The graphs discussed here are multigraphs, which may admit multiple edges but do not admit loops. A graph is called a simple graph if it admits neither multiple edges nor loops. For convenience, we simply call a multigraph a graph when we show notations and definitions. Let $G$ be a graph. We use $V(G)$ and $E(G)$ to denote the vertex set and the edge set of $G$, respectively. For $x\in V(G)$, we write $d_G(x)$ for the degree of $x$ in $G$, and $N_G(x)$ for the set of the vertices adjacent to $x$ in $G$. We write $N_G(X)=\bigcup _{x\in X}{N}_G(x)$ for any $X\subseteq V(G)$. We denote by $I(G)$ the set of isolated vertices of $G$, and by ${\omega }_{\ge k}(G)$ the number of components of $G$ with order at least $k$. Specially, we write $i(G)=|I(G)|$ and $\omega (G)={\omega }_{\ge 1}(G)$. Let $kG$ denote the graph derived from $G$ by replacing every edge of $G$ with $k$ parallel edges.
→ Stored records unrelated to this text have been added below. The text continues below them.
Relaxed surfaces of SrNiO2 (P212121)

Miller indices refer to the conventional cell with roughly a = 5.0 Å, b = 5.0 Å, c = 9.2 Å. A slab's termination, or an adsorbate's site, needn't be the most stable one. Unless it was free, the lattice is the bulk crystal's, which may come from another functional.

A (110) slab (16 Ni, 32 O and 16 Sr atoms), relaxed in r2SCAN:
64
Lattice="7.0472 0 0 0 9.2324 0 0 0 28.7772" pbc="T T F"
Ni 4.035 4.676 7.775
O 5.723 5.069 7.826
O 2.378 3.755 7.856
O 1.573 9.097 8.002
Sr 0.009 3.251 8.221
Sr 3.263 1.506 8.255
Ni 0.048 0.236 8.704
O 3.287 5.874 8.833
O 5.601 1.284 9.128
Ni 2.319 4.534 9.564
Sr 2.062 7.617 9.91
Sr 5.446 6.175 10.029
O 6.674 8.534 10.2
O 1.316 3.167 10.331
Ni 4.933 9.208 10.307
O 3.268 0.737 10.531
O 5.863 3.831 11.328
Ni 0.546 4.559 11.297
O 2.25 5.29 11.283
O 4.223 7.883 11.402
Sr 0.021 1.531 11.591
Sr 3.454 3.021 11.771
Ni 3.184 9.203 12.215
O 6.806 5.943 12.255
O 2.127 1.298 12.977
Ni 5.834 4.565 13.035
Sr 1.855 6.127 13.65
Sr 5.472 7.56 13.566
O 4.872 3.18 13.824
O 3.088 8.429 13.909
Ni 1.352 9.153 13.95
O 6.69 0.653 13.994
Ni 4.101 4.537 14.827
O 5.81 5.269 14.783
O 2.365 3.813 14.868
O 0.581 7.796 14.953
Sr 3.598 1.511 15.127
Sr 7.028 2.943 15.211
Ni 6.666 9.181 15.742
O 3.326 5.915 15.8
O 5.694 1.327 16.523
Ni 2.269 4.587 16.562
Sr 1.999 7.637 17.006
Sr 5.432 6.147 17.186
O 1.23 3.267 17.375
O 6.637 8.447 17.449
O 3.203 0.673 17.494
Ni 4.908 9.175 17.48
O 2.185 5.353 18.246
O 4.137 7.783 18.446
Ni 0.52 4.592 18.47
O 5.826 3.918 18.577
Sr 0.007 1.559 18.748
Sr 3.391 3.001 18.867
Ni 3.134 9.15 19.213
O 6.899 5.901 19.649
O 2.166 1.258 19.945
Ni 5.405 4.852 20.074
Sr 2.19 6.122 20.522
Sr 5.444 7.867 20.556
O 3.88 4.481 20.776
O 3.075 8.371 20.921
Ni 1.418 0.06 21.003
O 6.778 0.453 20.951

A (011) slab (12 Ni, 24 O and 12 Sr atoms), relaxed in r2SCAN:
48
Lattice="4.9648 0 0 0 10.5 0 0 0 27.2859" pbc="T T F"
O 1.727 7.048 7.898
Sr 1.358 9.476 7.884
Sr 1.341 4.501 8.099
O 4.249 8.186 8.514
O 3.135 0.552 8.573
O 3.173 3.106 8.663
Ni 4.4 1.784 9.145
Ni 1.931 1.785 9.19
Ni 2.993 7.021 9.247
Ni 0.491 7.024 9.286
O 0.683 0.502 9.699
O 0.661 2.993 9.906
O 1.759 5.85 10.059
Sr 3.835 9.57 10.615
O 4.229 6.97 10.682
Sr 3.677 4.418 10.813
Sr 1.175 1.533 12.059
O 1.804 9.494 12.245
Sr 1.329 6.887 12.307
O 4.287 0.067 12.869
O 3.174 2.972 12.918
O 3.184 5.455 13.147
Ni 1.945 4.169 13.631
Ni 0.556 9.426 13.648
Ni 3.038 9.412 13.638
Ni 4.427 4.169 13.655
O 0.702 2.882 14.139
O 0.691 5.366 14.368
O 1.805 8.27 14.417
Sr 3.811 1.45 14.979
O 4.286 9.344 15.041
Sr 3.657 6.804 15.227
Sr 1.195 3.92 16.472
O 1.747 1.368 16.604
Sr 1.352 9.268 16.671
O 4.241 2.487 17.227
O 3.143 5.344 17.379
O 3.166 7.836 17.587
Ni 0.511 1.317 18.039
Ni 2.974 1.313 18
Ni 1.918 6.554 18.141
Ni 4.413 6.552 18.095
O 0.691 5.231 18.623
O 0.652 7.785 18.713
O 1.767 0.152 18.772
Sr 3.824 3.837 19.187
O 4.209 1.29 19.388
Sr 3.84 9.362 19.401

A (111) slab (16 Ni, 32 O and 16 Sr atoms), relaxed in r2SCAN with the first 25 atoms held:
64
Lattice="7.0472 0 0 -3.5494 9.8819 0 0 0 28.4114" pbc="T T F"
Ni 3.098 5.309 12.21
Sr 0.025 7.018 12.186
Sr 1.879 1.985 12.429
O -1.178 9.294 12.707
Sr 3.458 8.324 12.782
Ni 4.112 0.088 12.923
Sr 5.493 3.355 12.854
O 5.827 0.767 13.151
O 2.111 6.319 13.414
O 3.082 4.029 13.557
Ni 1.341 4.677 13.845
O -0.374 5.335 14.128
O 3.342 1.025 14.339
O 0.583 3.041 14.284
Ni -1.195 9.352 14.564
O -2.178 7.785 14.798
Ni -0.399 4.053 15.502
Sr 3.575 5.762 15.478
Sr 5.428 0.729 15.721
O 2.371 8.038 15.999
Sr 1.995 2.099 16.146
Sr -0.04 7.067 16.074
Ni -2.935 8.713 16.215
O -1.221 9.393 16.443
O -1.387 5.063 16.706
O 3.335 3.412 7.864
Ni 2.387 1.981 8.14
O 1.371 0.399 8.291
O 1.485 6.869 8.252
Sr 3.377 8.292 8.857
Sr 5.34 3.194 9.12
Ni -0.018 6.769 9.078
O 5.833 0.635 9.423
Sr 2.069 4.73 9.411
Ni 0.54 1.317 9.65
Sr -0.163 9.638 9.646
O 2.236 2.011 9.931
O -1.481 7.564 9.941
O -0.448 5.321 10.091
Ni 4.865 5.936 10.467
O 3.205 6.615 10.875
O 4.111 4.311 10.98
O -0.256 2.278 11.05
Ni 5.836 0.713 11.28
O 1.327 9.015 11.541
O -0.413 2.769 16.821
Ni 4.9 3.418 17.127
O 3.202 4.107 17.433
O 4.141 1.771 17.531
O 3.323 9.636 17.659
Ni 2.339 8.088 17.865
O 1.381 6.511 18.106
Ni 3.148 2.76 18.75
Sr 0.063 4.404 18.824
Sr -1.66 9.298 18.903
Sr 3.534 5.801 19.408
O -1.145 6.844 19.448
Ni 0.582 7.312 19.496
Sr 5.357 0.85 19.56
O 2.264 8.098 19.723
O 2.992 1.359 19.993
O 2.24 3.77 19.965
Ni 1.381 2.257 20.392
O -0.323 2.544 20.419

A (001) slab (8 Ni, 16 O and 8 Sr atoms), relaxed in r2SCAN:
32
Lattice="5.0013 0 0 0 4.9648 0 0 0 32.4327" pbc="T T F"
O 1.175 0.752 7.882
Sr 3.771 1.053 7.928
O 4.953 3.209 8.62
Ni 1.245 4.459 9.243
Ni 1.245 1.99 9.271
O 2.463 0.718 9.987
O 1.394 3.225 10.652
Sr 3.863 3.669 10.915
Sr 1.359 1.31 12.292
O 3.898 1.779 12.534
O 4.948 4.275 13.208
Ni 3.743 0.536 13.915
Ni 3.733 3.018 13.908
O 2.531 1.791 14.615
O 3.577 4.263 15.286
Sr 1.117 3.787 15.5
Sr 3.617 1.178 16.933
O 1.076 0.702 17.146
O 0.031 3.174 17.818
Ni 1.232 1.947 18.524
Ni 1.242 4.429 18.518
O 2.447 0.69 19.225
O 1.398 3.186 19.899
Sr 3.86 3.654 20.14
Sr 1.362 1.296 21.518
O 3.894 1.74 21.78
O 4.964 4.246 22.445
Ni 3.745 0.506 23.19
Ni 3.746 2.975 23.162
O 2.452 1.756 23.813
Sr 1.271 3.912 24.504
O 3.675 4.213 24.55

Let $g,f:V(G)\to \{0,1,2,3,\cdots \}$ be two functions satisfying $g(x)\le f(x)$ for every $x\in V(G)$. A $(g,f)$-factor of $G$ is defined as a spanning subgraph $F$ of $G$ such that $g(x)\le d_F(x)\le f(x)$ for every $x\in V(G)$. An $(f,f)$-factor is simply called an $f$-factor. If $g(x)\equiv 1$ and $f(x)\equiv k$ for any $x\in V(G)$, then a $(g,f)$-factor is called a $[1,k]$-factor, where $k\ge 1$ is a fixed integer. A $[1,1]$-factor is simply called a $1$-factor.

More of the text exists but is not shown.